Directions for this task. Wherever "Theory" appears in a line of the listing, that line should be returned.

Records supplied.

Calculated properties

r2SCAN gives MgRhRuSi in F4̄3m a formation energy of -0.63 eV/atom.
MS2 gives Cr3Si-type trimolybdenum silicide a density of states within about 0.4 eV of the Fermi level of 0.473 states/eV per atom.
r2SCAN+SOC gives Ti replacing Hf (TiHf) in CoHf₂Ni in P4/mmm (1 in 16) a density of states within about 0.4 eV of the Fermi level of 0.932 states/eV per atom.
PBEsol gives As replacing Sb (AsSb) (8-fold site) in CuSb₃Zr₂ in P4̄m2 (1 in 12) a lattice constant a of 3.861 Å, a lattice constant c of 8.506 Å, a mean distance from the doped site to its 8 nearest neighbours of 2.773 Å and a change in volume per atom of -1.423 %.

Computed values

Crystal, Space group, System, Theory, Remark, Result, observed
wurtzite-derived β-CuGaO₂, -, "(100)-oriented surface, 13.3 Å slab", HSE06, -, theoretical energy band gap 1.0 eV, "bulk CuGaO2 (Pna21): band gap = 1.47 eV (powder, diffuse reflectance absorption edge)"
hexagonal GaTe, P63/mmc, "sheet, 3 layers", PBE+D3(BJ), -, E_vac − E_VBM 4.7 eV, GaTe (C2/m): ionisation energy = 4.95 eV
monoclinic ordered SnS₁.₂₅Te₀.₂₅Se₀.₅, No. 8, -, rVV10, -, density of electronic states g(E) within roughly 0.4 eV on either side of the Fermi level 0.167 states/eV per atom, -
ilmenite NaSbO₃, -, "(112̄0)-oriented surface, 10.7 Å slab", PBEsol, -, specific surface energy 1.1 J/m², -
Na4SSe, P4/mmm, "(101) surface, 7.7 Å film", HSE06@PBE, -, electron affinity χ 1.6 eV, -
Ba3TaTi2O9, P-3m1, "neutral Ba vacancy (site 1 of 2), 30-atom cell, from the pure elements", r2SCAN, -, E_form 4.2 eV, -
monoclinic ordered Hf₀.₅Zr₀.₅S₂, No. 10, -, LDA, doubtful: it includes the strain energy of another functional's geometry, formation energy per atom -1.7 eV atom⁻¹, -
rocksalt InP, -, -, PBEsol, -, a 5.458 Å, -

Calculated properties

interstitial H in loosely packed, low-density amorphous InGaZnO4 (5.53 g/cm³), mean over O sites bonded to 1 In + 2 Ga by r2SCAN (remark: a learned potential made the glass; not checked against measurements) => energy relative to the mean O site, charge state +1 0.18 eV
DFT results

Compound & Symmetry & System & Theory & Remark & Atomic volume [Å^3/atom] \\
\hline
IrRhScSi2 & I-4m2 & - & r2SCAN & - & 16 \\
Al2N5Sc2Y & R3m & biaxial ε∥ = -1.5%, (0001) plane & HSE06 & - & 10 \\
Mg3S2SnTe2 & P3m1 & at p = 6 GPa & PBEsol & - & 26 \\
LaPd4Rh2 & I4/mmm & - & r2SCAN+SOC & - & 17 \\
Al4CuTi & Cmmm & - & r2SCAN & - & 18 \\
FeLaO6Sr2 & Fm-3m & - & HSE06 & not the ground state & 14 \\
β-niobium subnitride & P-31m & - & PBEsol & - & 13 \\
AgSbSn & F-43m & under uniaxial strain of +1.5% in the [001] direction & r2SCAN & - & 26 \\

Computed values

crystal, symmetry, method, lower wavelength bound of a waveguide's anomalous-dispersion regime [nm]
BiSiBO₅, "P3₁, no. 144", "MPB, on r2SCAN with the gap of HSE06", 634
| Crystal | Symmetry | System | Theory | Calculated minimum direct band gap [eV] |
|---|---|---|---|---|
| tetragonal LiZn₂GaS₄ | I-42m, No. 121 | at 10 GPa | HSE | 4.211 |
| Sr2SbH | P4/nmm | on the lattice of Ca2SbH | HSE | 1.256 |
| rhombohedral ordered In₀.₇₅Ga₀.₂₅P₀.₇₅Sb₀.₂₅ | R3m, No. 160 | on the lattice of In3GaAs3Sb | HSE | 0.254 |
| MgAg2SiS4 | I-42m | at 4 GPa | RS-DDH+SOC | 3.124 |
| rhombohedral Pb₃Zn₂Se₅ | R3m, No. 160 | +2% biaxial strain in the (0001) plane, other dimensions held | DD-RSH-CAM | 1.432 |
| NiAs-type magnesium sulfide | - | - | TASK | 6.250 |
| trigonal Ga₂BP₃ | P3m1, No. 156 | - | B3LYP | 2.150 |
| GaBP2 | P-4m2 | - | GGA-PBEsol | 0.620 |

Computed values

compound; space group; method; remark; result
AlScB2N4; #156; DFT (LDA); -; electron effective mass 0.46 m_e
Gd2O2Te; #139; PBE0; doubtful: the step to a band edge, which was taken from another method's bands, may not hold here; calculated band gap 3.0 eV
DFT results

[PET-MAD-S 1.6 (machine-learned potential)] AgKTa2S6 (space group Cmmm): volume = 21.2 Å³/atom
[HSEsol] HfS₂, free-standing 2D crystal, on the lattice of TiS2: computed band gap = 0.98 eV
[PBE+D3] MgO₂Sn, free-standing 2D crystal, +1.5% uniaxial strain along a shortest lattice vector: computed band gap = 2.72 eV
[RPBE] Se₄SnZr, free-standing 2D crystal, +2% biaxial strain in its plane: computed band gap = 0.00 eV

At the r²SCAN level, As on a lattice site adjacent to Zn on a lattice site in diamond cubic silicon (lowest-energy configuration for each charge state) shows a relaxation volume in charge state -1 with the Fermi level at the valence band maximum of 3.2 Å³, a relaxation volume ΔV_rel of the -1 charge state, Fermi energy at the conduction band edge of 6.0 Å³, a strain derivative of the defect formation energy, dE_f/dε, for biaxial tension in the (001) plane, q = -1, EF at the VBM of -24 meV/%, a strain sensitivity of the defect formation energy under [110] uniaxial tensile stress, signed minimum over orientations (q = -1, Fermi level at VBM) of -13 meV/% and a max ∂E_form/∂ε for [110] uniaxial stress, tension positive, maximum taken over orientations, charge state q = -1, εF = VBM of -10 meV/%.

At the DD-r²SCAN level, substitutional N on the O site in theta-aluminum oxide (lowest-energy configuration for each charge state) (remark: not checked against measurements) shows a relaxation volume in charge state -1 with the Fermi level at the valence band maximum of 3.5 Å³, a relaxation volume ΔV_rel of the -1 charge state, Fermi energy at the conduction band edge of -3.7 Å³, a strain derivative of the defect formation energy, dE_f/dε, for biaxial tension in the (001) plane, q = -1, EF at the VBM of -82 meV/% and a slope of defect formation energy vs. tensile strain, uniaxial stress along [100], charge -1, Fermi level at the valence band edge of -30 meV/%.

Simulation summary

cubic NbPbSrNaO6 [#216] by PBEsol (remark: doubtful) -> hole mass (harmonic mean over directions) 1.451 m_e
tetragonal Y2NBi [#129] by HSE06 -> calculated band gap 0.00 eV
tetragonal Zn4Cu3Mn [#123] by MACE-MPA-0 (machine-learned potential) -> elastic constant C44 82.13 GPa, Poisson's ratio (Hill average) 0.342, longitudinal speed of sound in a polycrystal 4.376 km/s, transverse speed of sound in a polycrystal 2.143 km/s, elastic Debye temperature 303.7 K
trigonal CrMgRbCsH6 [#156], spins alternating (10-10) planes by TASK -> net moment 0.00 μB/atom
cubic RhRb3H6 [#225] by AM05 -> Poisson's ratio (Hill average) 0.243, longitudinal speed of sound in a polycrystal 3.537 km/s, transverse speed of sound in a polycrystal 2.061 km/s, elastic Debye temperature 266.9 K
triclinic C8H7BrO2Ru [#2], at 6 GPa by vdW-DF2 -> volume 9.9 Å³/atom; vs experiment: C8H7BrO2Ru (P-1) at ambient pressure: volume = 12.71 Å³/atom (298 K, diffraction)
Sn4HgSeTe4 [I4mm] by r²SCAN+rVV10 -> density of states within about 0.2 eV of the Fermi level 0.249 states/eV per atom
rhombohedral LuMg2SbO6 [#146] by r2SCAN -> elastic constant C13 96.56 GPa, elastic constant C33 262.3 GPa, elastic constant C44 96.96 GPa, Poisson's ratio (Hill average) 0.263, longitudinal speed of sound in a polycrystal 6.685 km/s, transverse speed of sound in a polycrystal 3.793 km/s
C40 chromium disilicide [#180] by PBEsol+DMFT -> largest lasting moment of a d shell in the paramagnet 0.066 μB, largest instantaneous moment of a d shell 1.807 μB
orthorhombic Al3Cu3MoNb [#25], -1.2% uniaxial strain along [001] by r2SCAN -> volume 14.2 Å³/atom
In4GaAlAs6 [Cm] by r2SCAN -> lattice constant a 18.41 Å, lattice constant b 4.211 Å, lattice constant c 8.423 Å, density 5.254 g/cm³, mean distance to the nearest neighbour 2.558 Å, β of the conventional cell 103.2 °
tetragonal IrSc2Mg [#123], -0.5% biaxial strain in the (110) plane by MS2 -> calculated band gap 0.00 eV
monoclinic ordered KZr0.5Ti0.5O3 [#8], -0.8% uniaxial strain along [100] by r²SCAN+rVV10 -> mean electron mass 1.66 m_e
tetragonal AlIn2P3 [#139], on the lattice of In2AlAs3 by r2SCAN -> mean distance to the nearest neighbour 2.670 Å, mean distance from the P site to its 6 nearest neighbours 2.781 Å
orthorhombic Bi2FeCoO8 [#65], +2.25% biaxial strain in the (100) plane, other dimensions held by r2SCAN -> calculated band gap 0.00 eV
rhombohedral Bi2Sr3O8 [#166] by PBEsol -> energy of formation -1.80 eV/atom
YMn3Ga9 [C2/m], on the lattice of YMn3Al9 by PBEsol -> net moment 0.04 μB/atom
orthorhombic GeSc2S4 [#66] by PET-OMAD-S (machine-learned potential) -> bulk modulus 71 GPa
orthorhombic Y3SiN [#63], -1% biaxial strain in the (001) plane by PET-OMat-S (machine-learned potential) -> volume 20.7 Å³/atom
Mg2P2O7 [P21/c], on the lattice of Fe2P2O7 by r2SCAN -> calculated band gap 6.09 eV
monoclinic CuAuCs2Te2 [#12] by r2SCAN -> mean electron mass 0.34 m_e
tetragonal Ni15CoFe4 [#123] by MEAM (force field) -> lowest optical phonon at the zone centre (negative if imaginary) 64.80 cm⁻¹
tetragonal InPt6Co [#123], -0.5% biaxial strain in the (001) plane by PBEsol (remark: not the ground state) -> calculated band gap 0.00 eV
monoclinic BiAs7S12 [#6], -1.6% biaxial strain in the (010) plane by rVV10 -> calculated band gap 0.82 eV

Result of the exercise.
Crystal, Space group, System, Theory, Remark, Result, observed
Compound & Symmetry & System & Theory & Remark & Atomic volume [Å^3/atom] \\
| Crystal | Symmetry | System | Theory | Calculated minimum direct band gap [eV] |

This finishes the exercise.